Consumer Duty: Nearly half of Britons say banks aren't doing enough to prevent harm
March 30th, 2023, Christien Pheby

Consumer Duty: Nearly half of Britons say banks aren't doing enough to prevent harm

The FCA’s Consumer Duty Principle will be implemented in July 2023, and promises to be one of the most significant shakeups the financial sector has seen in recent years. The principle will require firms to deliver good outcomes for retail customers in terms of support, understanding, value for money, and products and services.

So how much work needs to be done to meet the FCA’s new standards? We asked Britons how they thought banks were doing across several areas covered by the Consumer Duty Principle. Here’s what we found out.

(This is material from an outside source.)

among the calculated solids and this network's gases, by rev-vdW-DF2's free energy at 300 °C.", "CoCp(CO)2": {"reaction": "4/3 CoAl(s) + CoCp(CO)2(g) → 2/3 Al2O3(s) + 7/3 Co(s) + 23/4 C(s) + 5/4 CH4(g)", "electronic energy, and free energy at 200, 300 and 400 °C with each gas at 1 bar, in eV": {"rev-vdW-DF2": [-8.32, -7.83, -7.73, -7.62], "r²SCAN+rVV10": [-9.39, -8.9, -8.8, -8.69], "optB88-vdW": [-8.74, -8.26, -8.15, -8.04], "RPBE": [-6.09, -5.61, -5.51, -5.4]}, "agreement": "The functionals agree on the sign at 300 °C, where they differ by up to 3.29 eV, or 44% of its mean size."}, "Al(C2H5)3": {"reaction": "Al(C2H5)3(g) → 1/4 Al4C3(s) + 3/2 C(s) + 15/4 CH4(g)", "electronic energy, and free energy at 200, 300 and 400 °C with each gas at 1 bar, in eV": {"rev-vdW-DF2": [-2.5, -4.0, -4.27, -4.53], "r²SCAN+rVV10": [-2.67, -4.17, -4.44, -4.7], "optB88-vdW": [-2.47, -3.97, -4.24, -4.5], "RPBE": [-2.22, -3.72, -3.99, -4.25]}, "agreement": "The functionals agree on the sign at 300 °C, where they differ by up to 0.45 eV, or 11% of its mean size."}}, "decomposition_in_the_gas": {"method": "Single points in Gaussian bases in our DFT code, on PBE0-D3(BJ) structures, for the single steps that a search with the learned potential OrbMol-v2 found likeliest. Saddles have transition-state theory's rates, and bonds that break without one a ceiling, from rejoining at every collision. The rates are for 10 Pa of the vapour in 100 Pa of N2, and are forward ones alone, so less is lost where the products rejoin. Surfaces, chains and routes of several steps aren't counted, and can be far faster. Against 5 measured rates of silanes' and aluminium alkyls' eliminations at high pressure, the rates were off by a mean factor of 18.1 in ωB97M-V, 19.8 in PBE0-D3(BJ) and 86.0 in r²SCAN-D4. As free-energy barriers, in ωB97M-V, 8 differences between them of over 0.2 eV (0.68 on average) were 29% off, and 100% had the right sign. So ωB97M-V missed our pass mark (tenfold, with differences under 50% off and 85% right in sign). No transition metal's rate was checked, nor the slowing at low pressure. These rates aren't in the simulation.", "CoCp(CO)2": {"fastest_at_400_°C": "CoCp(CO)2 → CoCp(CO) + CO", "doubts": ["Some of these results are doubtful; see the notes after them."], "log10 of a ceiling on the calculated channels' forward rate per second at 200, 300 and 400 °C": {"ωB97M-V": [4.1, 5.4, 6.0], "PBE0-D3(BJ)": [2.8, 4.5, 5.5], "r²SCAN-D4": [-2.6, 1.0, 3.4], "ωB97M(2)": [-14.5, -8.8, -4.8], "CCSD(T)": [-1.1, 2.2, 4.2]}, "notes_on_the_results": {"doubts": ["The fastest channel, CoCp(CO)2 → CoCp(CO) + CO, needs a change of spin, so its real rate may be lower by many powers of ten.", "ωB97M-V's energy of CoCp(CO)2 → CoCp(CO) + CO is 66 kJ/mol below CCSD(T)'s 187 (both electronic), so the main value is unsure.", "The energy of CoCp(CO)2 → CoCp(CO) + CO by ωB97M(2) lies 108 kJ/mol outside the other functionals' 121 to 201 (all electronic). Either side may be wrong."]}}, "Al(C2H5)3": {"fastest_at_400_°C": "Al(C2H5)3 → AlH(C2H5)2 + C2H4", "log10 of the calculated channels' forward rate per second at 200, 300 and 400 °C": {"ωB97M-V": [-1.5, 1.0, 2.8], "PBE0-D3(BJ)": [-0.8, 1.6, 3.3], "r²SCAN-D4": [0.5, 2.6, 4.2], "ωB97M(2)": [-2.0, 0.6, 2.4], "CCSD(T)": [-1.8, 0.8, 2.6]}}}}, "simulated_growth": {"about": "Simulated every 25 °C. Growth is the metal's atoms a nm² in the last cycle, and counts from 0.15. It's unlimited, as in chemical vapour deposition, if it's over 30 or if a dose of the precursor by itself still deposits over a quarter as much after 200 to 1,600 s of it, on the shared steps, which lack any traps that this cycle's add. That deposit may then still be changing, by tenfold or more. What one reactant deposits otherwise is named at about that share, and etching is a net loss of the metal. Such rates assume an endless supply of gas. Self-limited growth needn't be saturated, since the cycle may clear the residues that stop a reactant by itself: in one such cycle, a tenfold dose of Al(CH3)3 gave 2 to 7 times as much Al at 300 to 500 °C. A window is where growth is self-limited, the metal's share of the deposit is within 9 at.% of the film's, the precursor doesn't go on depositing with its residues, and no foreign solid is named. One is named only if it's favoured at the end of every dose (in unlimited growth, of the precursor's), among the elements and the incomplete set of compounds, nearly all binary, that were calculated. The face also has to hold over one atom a nm² of each of its foreign elements, even if only in whole ligands, so a solid may be favoured within a window too. Of several, the one that gains most for each of its atoms is named, though another may be more stable. That test can rest on a trace of adatoms, whose chemical potential is numerically unsure by 0.3 eV or more, and which may be far too few for that solid to grow. All four functionals put every checked deposition from a halide, a carbonyl or RuO4 too far uphill, by about half of its enthalpy's mean size, so a lack of growth, or etching, may be false even where they agree.", "doubt": "The precursor's carbon has no sink in the model's main runs, so any that stays shuts the face, and limits the growth by assumption. A lack of deposition by the precursor alone, or a window's upper end, is therefore no sign that it's stable. In the other limit, if its carbon can also become graphite with no barrier, which may be too easy, the precursor alone first goes on depositing at 350 °C in rev-vdW-DF2. Only bare C atoms and chains become graphite, so any other fragments can jam the face, and delay that by over 100 K.", "rev-vdW-DF2": {"outcomes": {"50 °C": "no growth of CoAl, with solid Al2O3 favoured", "75 to 650 °C": "no growth of CoAl, with solid C favoured"}, "°C": [100, 150, 200, 250, 300, 350, 400], "Co in a cycle": [0, 0, 0, 0, 0, 0, 0], "Al in a cycle": [0, 0, 0, 0, 0, 0, 0], "Co from the precursor alone, with no sink for its carbon": [0, 0, 0, 0, 0, 0, 0], "Co from the precursor alone, if its residues can form solids, and its carbon graphite, with no barrier": [0, 0, 0, 0, 0, 0.97, 4.4], "still_changing_in_the_last_cycle": "125 and 225 to 250 °C", "C left in broken ligands by its first dose": [12, 12, 15, 22, 22, 22, 22], "at_400_°C_where_the_cycles_give_no_growth": {"left_on_each_nm2": {"CCHCHCC*": 4.4, "Al(C2H5)*": 2.3, "Co*": 0.29}, "most_limiting_step": "The face is still slowly filling with C, of which the doses remove less than they bring."}}, "r²SCAN+rVV10": {"outcomes": {"50 to 125 °C": "no growth of CoAl, with solid Al2O3 favoured", "150 to 475 °C": "no growth of CoAl, with solid C favoured", "500 to 625 °C": "no growth of CoAl, with solid C favoured; the co-reactant by itself, from the clean face, goes on depositing its own metal", "650 °C": "no growth of CoAl, with solid C favoured"}, "°C": [100, 150, 200, 250, 300, 350, 400], "Co in a cycle": [0, 0, 0, 0, 0, 0, 0], "Al in a cycle": [0, 0, 0, 0, 0.0052, 0, 0], "Co from the precursor alone, with no sink for its carbon": [0, 0, 0, 0, 0, 0, 0], "Co from the precursor alone, if its residues can form solids, and its carbon graphite, with no barrier": [0, 0, 0, 0, 0, 4.4, 4.5], "still_changing_in_the_last_cycle": "150 to 175, 275 to 325 and 500 to 625 °C", "C left in broken ligands by its first dose": [12, 11, 12, 15, 22, 22, 22], "at_400_°C_where_the_cycles_give_no_growth": {"left_on_each_nm2": {"Al(C2H5)*": 4.7, "CCHCHCC*": 4.4}}}, "optB88-vdW": {"outcomes": {"50 °C": "no growth of CoAl, with solid Al2O3 favoured", "75 to 650 °C": "no growth of CoAl, with solid C favoured"}, "°C": [100, 150, 200, 250, 300, 350, 400], "Co in a cycle": [0.0063, 0, 0, 0, 0, 0, 0], "Al in a cycle": [0, 0, 0, 0, 0, 0, 0], "Co from the precursor alone, with no sink for its carbon": [0.0067, 0, 0, 0, 0, 0, 0], "Co from the precursor alone, if its residues can form solids, and its carbon graphite, with no barrier": [0.0067, 0, 0, 0, 0, 0, 4.3], "still_changing_in_the_last_cycle": "100 to 125 °C", "C left in broken ligands by its first dose": [7.4, 7.3, 19, 22, 22, 22, 22], "at_400_°C_where_the_cycles_give_no_growth": {"left_on_each_nm2": {"CCHCHCC*": 4.4, "Al(C2H5)*": 4.0, "Co*": 0.36}, "most_limiting_step": "The face is still slowly filling with C, of which the doses remove less than they bring."}}, "RPBE": {"outcomes": {"50 to 650 °C": "no growth of CoAl, with solid C favoured"}, "°C": [100, 150, 200, 250, 300, 350, 400], "Co in a cycle": [0, 0, 0, 0, 0, 0, 0], "Al in a cycle": [0, 0, 0, 0, 0, 0, 0], "Co from the precursor alone, with no sink for its carbon": [0, 0.014, 0, 0, 0, 0, 0], "Co from the precursor alone, if its residues can form solids, and its carbon graphite, with no barrier": [0, 0.014, 0, 0, 0, 0.072, 0.62], "C left in broken ligands by its first dose": [0, 0.24, 8.0, 14, 14, 14, 14], "at_400_°C_where_the_cycles_give_no_growth": {"left_on_each_nm2": {"CCHCC*": 2.1, "CCC*": 2.0, "Co*": 1.7, "Al(C2H5)*": 0.96}, "most_limiting_step": "Al(C2H5)* + H* → Al* + C2H6*, in the dose and purge of Al(C2H5)3. Its barrier on the bare face is 2.03 eV. Made ten times faster both ways, it raises the growth a few cycles later from 5.8e-08 to 5.6e-07, the most of 14 tried that pile up no residue. Over the last 20 of 200 more cycles the mean growth is 2e-07 with that haste, and 2e-08 without."}}, "rev-vdW-DF2, if every adsorbate crowds every other": {"50 °C": "no growth of CoAl, with solid Al2O3 favoured", "75 to 650 °C": "no growth of CoAl, with solid C favoured"}}, "one_simulated_cycle": {"about": "Cycle 20 of rev-vdW-DF2's simulation at 400 °C, on each nm². Only the largest amounts are given.", "doses": [{"dose": "CoCp(CO)2", "gases_given_off_less_taken_up": {}, "left_after_its_purge": {"CCHCHCC*": 4.4, "Al(C2H5)*": 2.3, "Co*": 0.29}, "change_in_solids": {}}, {"dose": "Al(C2H5)3", "gases_given_off_less_taken_up": {"C2H4(g)": 0.013, "Al(C2H5)3(g)": -0.0077, "H2(g)": 0.0066}, "left_after_its_purge": {"CCHCHCC*": 4.4, "Al(C2H5)*": 2.3, "Co*": 0.29}, "change_in_solids": {}}], "atoms_still_piling_up_in_each_cycle": {"H": 0.036, "C": 0.015, "Al": 0.0075}}, "simulated_window_up_to_400_°C": {"rev-vdW-DF2": "none", "r²SCAN+rVV10": "none", "optB88-vdW": "none", "RPBE": "none", "agreement": "No functional has one.", "rev-vdW-DF2, if every adsorbate crowds every other": "none"}}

Half of consumers think banks don’t give them enough information to make informed decisions

The Consumer Duty rules indicate that firms should equip customers with “the right information to make effective, timely, and properly informed decisions.” This is one of a few outcomes where banks are perceived to be falling short.

Half of consumers think the information they provide is difficult to understand, while two in five say the opposite (49%). And when Britons are asked how often banks have given them the detail they need to make informed financial decisions, half (48%) say they have rarely or never done so – with just a third saying they have always or often done so (33%).

By 47% to 37%, consumers think banks do a poor job of communicating risk

Consumer Duty includes an expectation that firms will “take proactive and reactive steps to avoid causing harm to customers through their conduct, products, or services where it is in their control to do so.”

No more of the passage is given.